Performance optimizations of information retrieval in Prolog

Question 1

I think Boris's answer is reasonable from a Prolog developer point of view, but I didn't want to spend too much time to investigate how could I call Java functions from Prolog and vice versa, not to mention the problem of creating a standalone executable from the Prolog scripts which is a requirement for me.

So I was a bit stubborn and I tried to implement my original idea of creating an inverted index from the Prolog terms and it works flawlessly. So now when I want to search for a certain Prolog goal, in the first step I can filter the "database" for the relevant theories: I compute the intersection of the occurences of the terms, and I run the Prolog engine with only these theories. Another big performance optimization was to share a singleton TuProlog engine between the individual searches, and it also decreased the memory overhead. Oh and I also refactored the rules too, for example now I write this:

rel(nsubjpass, "seen","It", 1).

instead of this:

rel("nsubjpass","seen","It",S):-S is 1.

I didn't notice any big performance boost from this change, but at least it didn't get slower :)

With these changes, now it can be seen that the real bottleneck of the performance is not running the Prolog engine, but using NLP libraries...but it's another issue. :)

Question 2

I am writing this as an answer instead of a comment just because comments are very limiting.

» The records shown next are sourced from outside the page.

# Values estimated by a neural network

Calculations on ClLa$_6$NNd$_2$O$_{10}$ [P$\bar{6}$c2] with ML-r²SCAN (remark: 4f levels left out) yield a predicted electronic band gap of 2.48 eV.

Calculations on a (331)-oriented fcc Cr surface with ML-r²SCAN yield a work function Φ of 4.21 eV.

With ML-r2SCAN with HSE06 band edges, we obtain for Ni replacing Y in Ge$_2$O$_7$Y$_2$ [Fd$\bar{3}$m] (remark: further charges may be stable) a (0/-1) level relative to the valence band maximum of 1.57 eV.

With ML-r²SCAN, we obtain for Hf$_3$N$_{14}$Rb$_2$ [Pban] a static dielectric constant ε$_0$ of 11.7.

Calculations on Cu$_2$Lu$_3$O$_7$Rh [P3m1] with ML-r2SCAN+U yield a bulk elastic modulus of 151 GPa.

Calculations on the AlSb–Ga$_{0.375}$Al$_{0.625}$Sb heterointerface on a (001) Zn$_{0.1875}$Mg$_{0.8125}$Te substrate with ML-HSE06+SOC (remark: this method failed a lab check) yield a conduction band offset of Al$_{0.625}$Ga$_{0.375}$Sb with respect to AlSb of -0.10 eV.

Calculations on Al replacing Hf in BaHfN$_2$ [P4$_2$/mnm] (in the growth limit that most favours this defect) with ML-r2SCAN with HSE06 band edges (remark: further charges may be stable) yield an E$_{form}$ (E$_F$ at midgap) of 1.60 eV.

With ML-r2SCAN+rVV10 with HSE06 band edges, we obtain for monolayer MoSe$_2$ in contact with Ti$_2$CCl$_2$ (remark: this method failed a lab check) an n-SBH of 0.92 eV.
# Approximate values from a learned model for real and hypothetical materials (not first-principles results)

ML-DFT-HSE06 run on Mn4Ni2Mo3O15 (space group R3) finished: predicted band gap Eg = 2.74 eV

compound; space group; theory; energy of formation [eV/atom]
Y2Au2Sn3; Cmcm; ML-r²SCAN; -0.62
{"compound": "Al2CuLi3O4F2 (10-17) surface", "space_group": "R-3m, rhombohedral", "method": "ML-DFT-r2SCAN", "surface energy σ [J/m^2]": 0.98}
{"compound": "CeAgO5As", "space_group": "C2/c, monoclinic", "system": "hydrogen interstitial defect (H_i)", "method": "ML-DFT-HSE06", "remark": "further charges may be stable", "(+1/0) thermodynamic transition level above the valence band edge [eV]": 2.01}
# Estimates from a network trained on simulations for materials that may not exist

[ML-PBEsol with spin–orbit coupling] tetragonal SrAuSn (I4/mmm): phonon-limited resistivity at 300 K = 40.4 μΩ cm
[ML-DFT (PBEsol)] tetragonal Cd2P (P4/nmm): phonon-limited resistivity at 300 K = 30.8 μΩ cm
[ML-r2SCAN meta-GGA] triclinic RhBi2 (P-1): phonon-limited resistivity at 300 K = 67 μΩ cm
[ML-r2SCAN meta-GGA] orthorhombic Mg9Al13Zn26 (Pmna): phonon-limited resistivity at 300 K = 19.2 μΩ cm
[ML-r2SCAN meta-GGA] PrPt4Ga (P-6m2): phonon-limited resistivity at 300 K = 28.2 μΩ cm
[ML-DFT (PBEsol)] hexagonal TbSc3 (P6_3/mmc): phonon-limited resistivity at 300 K = 66 μΩ cm
[ML-DFT (PBEsol)] cubic Nb4Re2N (Fd-3m): phonon-limited resistivity at 300 K = 110 μΩ cm
[ML-r2SCAN meta-GGA] LaNi10Ge2 (I41md): phonon-limited resistivity at 300 K = 40.9 μΩ cm
[ML-r2SCAN meta-GGA] orthorhombic Au2Sn3 (Pnma): phonon-limited resistivity at 300 K = 27.1 μΩ cm
[ML-r2SCAN meta-GGA] hexagonal AsTe (P6_3/mmc): phonon-limited resistivity at 300 K = 27.4 μΩ cm
[ML-r2SCAN meta-GGA] tetragonal LaPt4Sn2Si (P4/mmm): phonon-limited resistivity at 300 K = 38.6 μΩ cm
[ML-r2SCAN meta-GGA] rhombohedral Y2ScS3 (R3m): phonon-limited resistivity at 300 K = 40.9 μΩ cm
[ML-r2SCAN meta-GGA] orthorhombic IrAlGe (Cmcm): phonon-limited resistivity at 300 K = 30.5 μΩ cm
[ML-r2SCAN meta-GGA] Pt3Cu (R-3m): phonon-limited resistivity at 300 K = 6.8 μΩ cm
[ML-DFT (PBEsol)] tetragonal Tc2Ge (I4/mmm): phonon-limited resistivity at 300 K = 19.1 μΩ cm
[ML-r2SCAN meta-GGA] tetragonal AuSn3Se4 (I4/mmm): phonon-limited resistivity at 300 K = 62 μΩ cm
[ML-r2SCAN meta-GGA] Zr3Ti2C5 (R-3m): phonon-limited resistivity at 300 K = 17.2 μΩ cm
[ML-DFT (PBEsol)] Gd4B8Pt3Rh9 (P1): phonon-limited resistivity at 300 K = 55 μΩ cm
[ML-r2SCAN meta-GGA] HfRuB4 (P6/mmm): phonon-limited resistivity at 300 K = 21.9 μΩ cm
[ML-r2SCAN meta-GGA] trigonal Ba3O2Cl (P-3m1): phonon-limited resistivity at 300 K = 62 μΩ cm
[ML-r2SCAN meta-GGA] tetragonal NdBaB (P4/nmm): phonon-limited resistivity at 300 K = 73 μΩ cm
[ML-r2SCAN meta-GGA] tetragonal CaZrBi (I4/mmm): phonon-limited resistivity at 300 K = 53 μΩ cm
[ML-r2SCAN meta-GGA] hexagonal YFe3Pd2 (P6/mmm): phonon-limited resistivity at 300 K = 19.0 μΩ cm
[ML-r2SCAN meta-GGA] monoclinic iridium ditelluride (C2/m): phonon-limited resistivity at 300 K = 32.2 μΩ cm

Surrogate-model predictions (not first-principles results).

ML-r2SCAN run on NbCoO4 (Cmc21) finished: CBM effective mass = 1.9 m_e
ML-HSE06 with spin-orbit coupling where it matters, over all directions run on CaSr2MgSi2O8 (P-3m1) finished: CBM effective mass = 0.4 m_e
ML-r2SCAN run on Ra4ZnCuTeWO12 (Cm) finished: CBM effective mass = 6 m_e
ML-r2SCAN+U run on Na2CdCoF6 (R3) finished: CBM effective mass = 0.6 m_e
ML-r2SCAN+rVV10 run on Hf2Mg2CS2O6 (P21/c) finished: CBM effective mass = 1.6 m_e
ML-r2SCAN run on LaGa(BO3)2 (P312) finished: CBM effective mass = 2.1 m_e
ML-r2SCAN+rVV10 run on PbMgCaO4 (Imma) finished: CBM effective mass = 0.4 m_e
ML-r2SCAN+rVV10 run on CsCuHfSe3 (Pnma) finished: CBM effective mass = 0.8 m_e
ML-r2SCAN+rVV10 run on C6H4N3BiO3S (P21/c) finished: CBM effective mass = 4 m_e
ML-r2SCAN run on SrY2O4 (Cmcm) finished: CBM effective mass = 0.7 m_e
ML-r2SCAN run on SbAgS2 (P21/c) finished: CBM effective mass = 0.6 m_e
ML-r2SCAN run on Li6Bi2As2O11 (P2/c) finished: CBM effective mass = 0.8 m_e
ML-r2SCAN run on Ca9BiP2N3 (I41/a) finished: CBM effective mass = 0.4 m_e
ML-r2SCAN run on BiLaTeO6 (P-31c) finished: CBM effective mass = 0.7 m_e
ML-r2SCAN+rVV10 run on Sr5Ga2S8 (Cmce) finished: CBM effective mass = 0.5 m_e
ML-r2SCAN run on Ba2YbSbO6 (Fm-3m) finished: CBM effective mass = 17 m_e
ML-r2SCAN+rVV10 run on Y7Cu3Te12 (P1) finished: CBM effective mass = 0.5 m_e
ML-r2SCAN run on KCr5S8 (C2/m) finished: CBM effective mass = 2.4 m_e
ML-r2SCAN+rVV10 run on Tl2H6N8O3 (P-1) finished: CBM effective mass = 2.1 m_e
ML-r2SCAN+U run on Li9Mo13O24 (C2/m) finished: CBM effective mass = 7 m_e
ML-r2SCAN+rVV10 run on Rb2GeSe3 (P-1) finished: CBM effective mass = 1.3 m_e
ML-r2SCAN+U+rVV10 run on RbBaVCl6 (P312) finished: CBM effective mass = 15 m_e
ML-r2SCAN+rVV10 run on Sr2As2S5 (Pca21) finished: CBM effective mass = 0.6 m_e
ML-r2SCAN run on NaPH (P-4m2) finished: CBM effective mass = 0.4 m_e
ML-r2SCAN run on NbO(PO4) (P41212) finished: CBM effective mass = 2.0 m_e
ML-r2SCAN run on ZnGa2GeN4 (I-42m) finished: CBM effective mass = 0.19 m_e
ML-r2SCAN+U run on Sr3La2In3CoO13 (P-1) finished: CBM effective mass = 7 m_e
ML-r2SCAN+rVV10 run on Ba5Sn5SeS8O (C2/m) finished: CBM effective mass = 0.4 m_e
ML-r2SCAN run on NaBaIrH6 (F-43m) finished: CBM effective mass = 0.7 m_e
ML-r2SCAN run on TlF2 (C2/c) finished: CBM effective mass = 1.0 m_e
ML-r2SCAN+rVV10 run on C10H10NbNO3S (P-1) finished: CBM effective mass = 8 m_e
ML-r2SCAN run on Cd2Ge2SbN3 (C2) finished: CBM effective mass = 0.11 m_e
## Hf$_{4}$Ge$_{2}$N$_{3}$ (space group P6$_{3}$/mmc)
ML-r²SCAN results
remark: probably metallic, and in good metals electrons carry most of the heat
minimum lattice thermal conductivity: 1.05 W/(m K)

## BiTiSbO$_{6}$ (space group P1)
ML-r²SCAN results
minimum lattice thermal conductivity: 1.19 W/(m K)

## CoAs$_{2}$S$_{2}$O$_{10}$ (space group P-3m1)
ML-r2SCAN+U results
minimum lattice thermal conductivity: 1.39 W/(m K)

## CaZnPtAu (space group Amm2)
ML-r²SCAN results
remark: probably metallic, and in good metals electrons carry most of the heat
minimum lattice thermal conductivity: 0.512 W/(m K)

## AgCo2Te4 (space group Fd-3m)
ML-r²SCAN results
remark: probably metallic, and in good metals electrons carry most of the heat
minimum lattice thermal conductivity: 0.496 W/(m K)

## Mn$_{6}$Ga$_{2}$Ni$_{8}$As$_{3}$ (space group Fmmm)
ML-r²SCAN results
remark: probably metallic, and in good metals electrons carry most of the heat
minimum lattice thermal conductivity: 1.05 W/(m K)

## BaLa$_{2}$Sb$_{2}$ (space group P4/mbm)
ML-r2SCAN+rVV10 results
remark: probably metallic, and in good metals electrons carry most of the heat
minimum lattice thermal conductivity: 0.405 W/(m K)

## La2Mn3AuGe4 (space group P-4m2)
ML-r²SCAN results
remark: probably metallic, and in good metals electrons carry most of the heat
minimum lattice thermal conductivity: 0.736 W/(m K)

## NbVMgPt (space group Pmmm)
ML-r²SCAN results
remark: probably metallic, and in good metals electrons carry most of the heat
minimum lattice thermal conductivity: 0.90 W/(m K)

## Tm$_{4}$In$_{4}$BiSb (space group Cmcm)
ML-r²SCAN results
remark: probably metallic, and in good metals electrons carry most of the heat
minimum lattice thermal conductivity: 0.452 W/(m K)

## TaIr$_{4}$Si$_{8}$ (space group R-3m)
ML-r²SCAN results
remark: probably metallic, and in good metals electrons carry most of the heat
minimum lattice thermal conductivity: 1.06 W/(m K)

## CoGe$_{2}$Pb$_{3}$ (space group Imm2)
ML-r²SCAN results
remark: probably metallic, and in good metals electrons carry most of the heat
minimum lattice thermal conductivity: 0.365 W/(m K)

## Rb2Au3K (space group Pmma)
ML-r²SCAN results
minimum lattice thermal conductivity: 0.258 W/(m K)

## Mn$_{2}$HfS$_{6}$ (space group C2/m)
ML-r2SCAN+rVV10 results
minimum lattice thermal conductivity: 0.644 W/(m K)

## Ti$_{3}$Zr$_{3}$GaP$_{2}$ (space group P-62m)
ML-r²SCAN results
remark: probably metallic, and in good metals electrons carry most of the heat
minimum lattice thermal conductivity: 1.19 W/(m K)

## Ba$_{2}$HfN$_{3}$ (space group P-1)
ML-r²SCAN results
minimum lattice thermal conductivity: 0.656 W/(m K)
Values estimated by a neural network for known or invented materials (not calculations).

ML-HSE06 run on NiCaB12O8N8 (space group No. 5) finished: predicted E_gap = 3.70 eV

First of all, if you indeed plan to use Prolog, it would pay off to do some research on

The language itself:
- what are its strengths and weaknesses?
- can I achieve my goals in idiomatic Prolog (have similar problems been solved already)
Different implementations:
- what does a particular implementation offer over others
- how easy it is to interface an implementation with other languages

After a short struggle in the beginning, I have been using SWI-Prolog exclusively, so I am biased. But SWI offers a very complete, general, reasonably efficient implementation, excellent documentation, and is completely open-source.

Moving on, you seem to be using Prolog facts to represent your data. Prolog facts in the form:

foo(a,b,1).
foo(a,d,10).
...

build the Prolog database. Most implementation offer some sort of indexing of facts, so that a query like "give me 'foo's with 'a' as the first argument":

?- foo(a,B,X).
B = b, X = 3;
B = d, X = 10.

does a very efficient search through all available facts and returns the ones matching your query. You definitely don't need to search through facts with a for loop, or code a fact search algorithm. Note, however, that fact indexing can vary between implementations.

Furthermore, depending on your use-cases, representing strings as Prolog atoms could be the best solution, efficient and easy-to-implement. Look here, especially towards the end, for some very useful "string manipulation" predicates on atoms.

Moving on, writing top-down, left-to-right parser in Prolog is a feature of the language, using DCGs (definite clause grammars).

At the end, if you are comfortable with Java and need only to add an efficient (dynamic) data store, Java + SQL might be the better choice.